Rice export prices fell a the second consecutive week in India on a weakening rupee and slow demand, while strict inspections from top consumer China muted exports from Vietnam.
India's 5 percent broken parboiled variety was quoted around $364-$368 per tonne this week, from $366-$370 the last week.
"Prices are down as traders are adjusting to the drop in the rupee. Demand is still weak," said an exporter based at Kakinada in the southern state of Andhra Pradesh.
The Indian rupee fell nearly 1 percent on Thursday to the lowest level in two weeks, increasing exporters margin from the overseas sales.
In an attempt to accelerate exports, the Indian government last month said it will give a 5 percent subsidy for non-basmati rice shipments for the four months to March 25, 2019.
In neighbouring Bangladesh, rice imports in July-November stood at 106,640 tonnes, the country's food ministry data showed, after the government imposed a 28 percent tax on shipments to support its farmers after local production revived.
Meanwhile, in Vietnam, rates for 5 percent broken rice dipped to $400 a tonne from $408 last week as exports to China fell on stricter inspections and conditions on Vietnamese rice, traders said.
"Exports to China are almost frozen, no one dares to buy or sell.

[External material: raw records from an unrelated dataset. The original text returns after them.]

Machine-learning estimates for known or invented materials (not first-principles results)

With ML-r2SCAN+rVV10, we obtain for HgTlCl5 [P63cm] a mass per unit volume of 5.0 g/cc.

Estimates, from a fitted model

For each compound: ML-estimated relative permittivity; ML-estimated Debye temperature [K]; ML-estimated electronic dielectric constant; ML-estimated fundamental band gap [eV]; ML-estimated thermal conductivity λ [W/(m K)]
Sm6TmTaTiO15: 23 420 4.29 3.7 1.34
ZnNbNa2BS6: 9 255 4.83 2.5 1.12
EuLaSe3: 18 210 9.1 1.1 1.18
CoEuO3: 20 441 7.3 1.3 5.9
Dy2LaO9TaTi: 30 433 4.55 3.6 1.14
ZnV1.25P0.75O6: 10 425 3.89 2.6 2.54
Ag2Ta2Ca6P2O17: 18 397 3.49 3.8 1.18
NbTiCeO6: 38 450 4.78 2.3 2.21
GaHoO3: 14 495 3.76 5.1 6.7
Ba2InNbMo0.018W0.002O6.06: 31 455 4.57 3.5 3.78
TiSr15O17: 16 422 3.53 4.8 2.89
Al3Sr2CsO7: 10 402 2.79 5.9 1.64
Ba3K6Sb8O18: 10 226 3.57 3.1 1.37
TaSiInO6: 21 495 3.88 4.4 4.79
cesium zinc trifluoride (CsZnF3): 8 272 2.22 7.7 2.01
MgSr2Ba3Ge3O12: 13 387 3.30 5.3 2.08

Some people who had their rice ready at the port now have to take them back because they fear the Chinese side will not take them," a trader in Ho Chi Minh City said.

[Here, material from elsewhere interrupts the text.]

Estimates from a network trained on simulations for materials that may not exist.

ML-r2SCAN+rVV10 gives Sn2Ni2Ba6Ge5 in I-4 a shear modulus G of 21.9 GPa.

ML-r2SCAN+rVV10 predicts that RhRb28S7F18 in C2 has a shear modulus G of 10.5 GPa.

ML-r2SCAN+rVV10 predicts that Lu2Ge2O7 in C2/m has a shear modulus G of 55 GPa.

ML-r2SCAN predicts that RhPt4Ni2La2Sr8 in P6_3/mmc has a shear modulus G of 18.2 GPa.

However, the fall in prices was limited due to tight supply at the end of a small crop season in Vietnam and orders from rice-scarce Philippines.

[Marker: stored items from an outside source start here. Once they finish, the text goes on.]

According to ML-r2SCAN, a Ba₃UN₄(021) slab [Fmm2] (from the bulk band edges) has an ionization potential of 2.0 eV.

According to ML-r2SCAN with HSE06 band edges, the Zr_Sn defect in SnO₂ (tin dioxide) [Pbcn] (remark: further charges may be stable) has a transition level above valence band (+1/0) of 0.6 eV.

At the ML-r2SCAN+rVV10 with HSE06 band edges level, the tetragonal Cu₂CdSnS₄ (001)/orthorhombic Te₂SO₇ (010) interface shows a valence offset (film less substrate) of 3.9 eV.

According to ML-r2SCAN, O solute in Pt at 800 K has a free energy of segregation to grain boundaries of -0.5 eV.

At the ML-r2SCAN+rVV10 level, amorphous Au56In37Al7 oxide (remark: a learned potential made the glass) shows a density of 7.9 g/cm³.

At the ML-r2SCAN+rVV10 with HSE06 band edges level, the monoclinic Bi₂In₄S₉ (001)/tetragonal ZrO₂ (100) interface shows a valence offset (film less substrate) of 1.8 eV.

According to ML-r2SCAN, amorphous Si56Hf26Al18 oxide (remark: a learned potential made the glass) has a static dielectric constant of 6.9.

According to ML-r2SCAN, Cs2B6H6 [Fm-3m] has a shear modulus of 4.8 GPa.

At the ML-r2SCAN with HSE06 band edges level, Hf2Au on 6H-SiC(000-1) (remark: this method failed a lab check) shows an electron barrier of 0.8 eV.

At the ML-HSE06 level, CsLa₂I₇ [Cmmm] shows an estimated band gap of 3.1 eV.

According to ML-r2SCAN+rVV10, amorphous H62Mg25Bi13 oxide (remark: a learned potential made the glass) has a Young's modulus of 59 GPa.

According to ML-r2SCAN, a Rb₂Y₂ZrSe₆(101̄) slab [C2/m] has a surface energy of 0.3 J/m2.

At the ML-HSE06 level, YGeF₅ [P6̄m2] shows an estimated band gap of 5.6 eV.

At the ML-r2SCAN level, Ti₆SiGa₅ [C2/m] shows a formation energy of -0.6 eV/atom.

According to ML-r2SCAN+rVV10 with HSE06 band edges, the cubic TaRuSb (110)/monoclinic LaNbO₄ (110) interface, lattice match 2 has a valence offset (film less substrate) of 3.5 eV.

According to an ML model of a dielectric-dependent hybrid + SOC, BaTi₀.₇₅Hf₀.₂₅O₃/CaSnO₃ on a (001) Ca₀.₅Pb₀.₅HfO₃ substrate (remark: this method failed a lab check) has an electron barrier from the first layer into the second of 0.4 eV.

The next major crop harvest in the southeast-Asian nation, the winter-spring crop, is due next March.
In Thailand, benchmark 5 percent broken rice prices narrowed to $390-$393, free on board (FOB) Bangkok, from $380-$397 last week.
"Apart from the recent order from the Philippines, Thai rice exporters are not expecting any large order until early 2019," a Bangkok-based rice trader said.
Traders attributed this week's fluctuation in rice prices to the exchange rate. The Thai baht shed more than a quarter of a percent on Thursday, after rising for four previous sessions.
"Some exporters are still talking about a possible deal to markets like Japan and Indonesia, but so far things are quiet and will likely remain this way until January," said another Bangkok-based trader.